Avatar surprised me. The ship isn’t on screen for very long, but it didn’t look like the sort of designs Star Wars loves to use. It didn’t have wings. It didn’t look like a boat. It looked like it was built in zero G, for use solely in zero G. It didn’t go “shwoosh”.
The character wakes up from suspended animation in, of course, zero G. That might not seem like a big deal, but how many movies can’t be bothered to try to portray zero G? In Pitch Black, the pilot wakes up to an emergency that most likely means he’s going to die and says, “who turned on the gravity?” Bless you for trying, underfunded screenwriter.
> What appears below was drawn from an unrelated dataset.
Simulation summary

InGaZnO4 (amorphous), O atom (neighbours Zn at 2.02 Å (which has 4 O), In at 2.11 Å (5 O), In at 2.12 Å (5 O), In at 2.27 Å (5 O); 2.54 Å from the defect) at an O vacancy (charge +2; the missing O was bonded to 3 In; nearest metals In at 2.1 Å, In at 2.2 Å, In at 2.2 Å, Zn at 3.0 Å and In at 3.2 Å), spectral broadening 1 eV, measured ZnO peak used as the energy calibration standard | LAK with a full core hole on r2SCAN geometries (remark: such values missed their lab check; a learned potential made the glass) | O K-edge onset energy (σ = 0.25 Mb): 531.51 eV | centre of gravity of the oxygen K-edge X-ray absorption spectrum over 528–548 eV: 538.25 eV | photon energy of the 1st of 3 absorption maxima at the oxygen K edge: 533.4 eV | energy of the 2nd of 3 maxima in the oxygen K-edge X-ray absorption spectrum: 536.8 eV | O K-edge absorption peak energy (3rd of 3 peaks): 542.5 eV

They arrive at Pandora and the look of the set is unusual. The gear looks like it’s meant to be used, like it has been used. It doesn’t just have random crap painted grey and glued to it like the background where Joel and the robots did their bits.
And then, in the biggest, broadest wink you could imagine, they actually called unobtainium “unobtainium”. I was flabbergasted, or at least gasted.
It all went to hell after that but by then I had settled in with my popcorn and had a nice time at the movies. It was just so wonderful to see a big budget “science fiction” movie pay, at least for 15 minutes, service to science fiction. Just wonderful.
As for the 3D, it didn’t make much of an impression on me. There was a scene or two where I thought “oh, that’s neat” but I really don’t think it had much to do with my enjoyment.
I tried to watch it again on TV, quite a nice one with good sound and all that, but fell asleep. I don’t think I’ll watch it again, at least not all the way through. Maybe that first bit.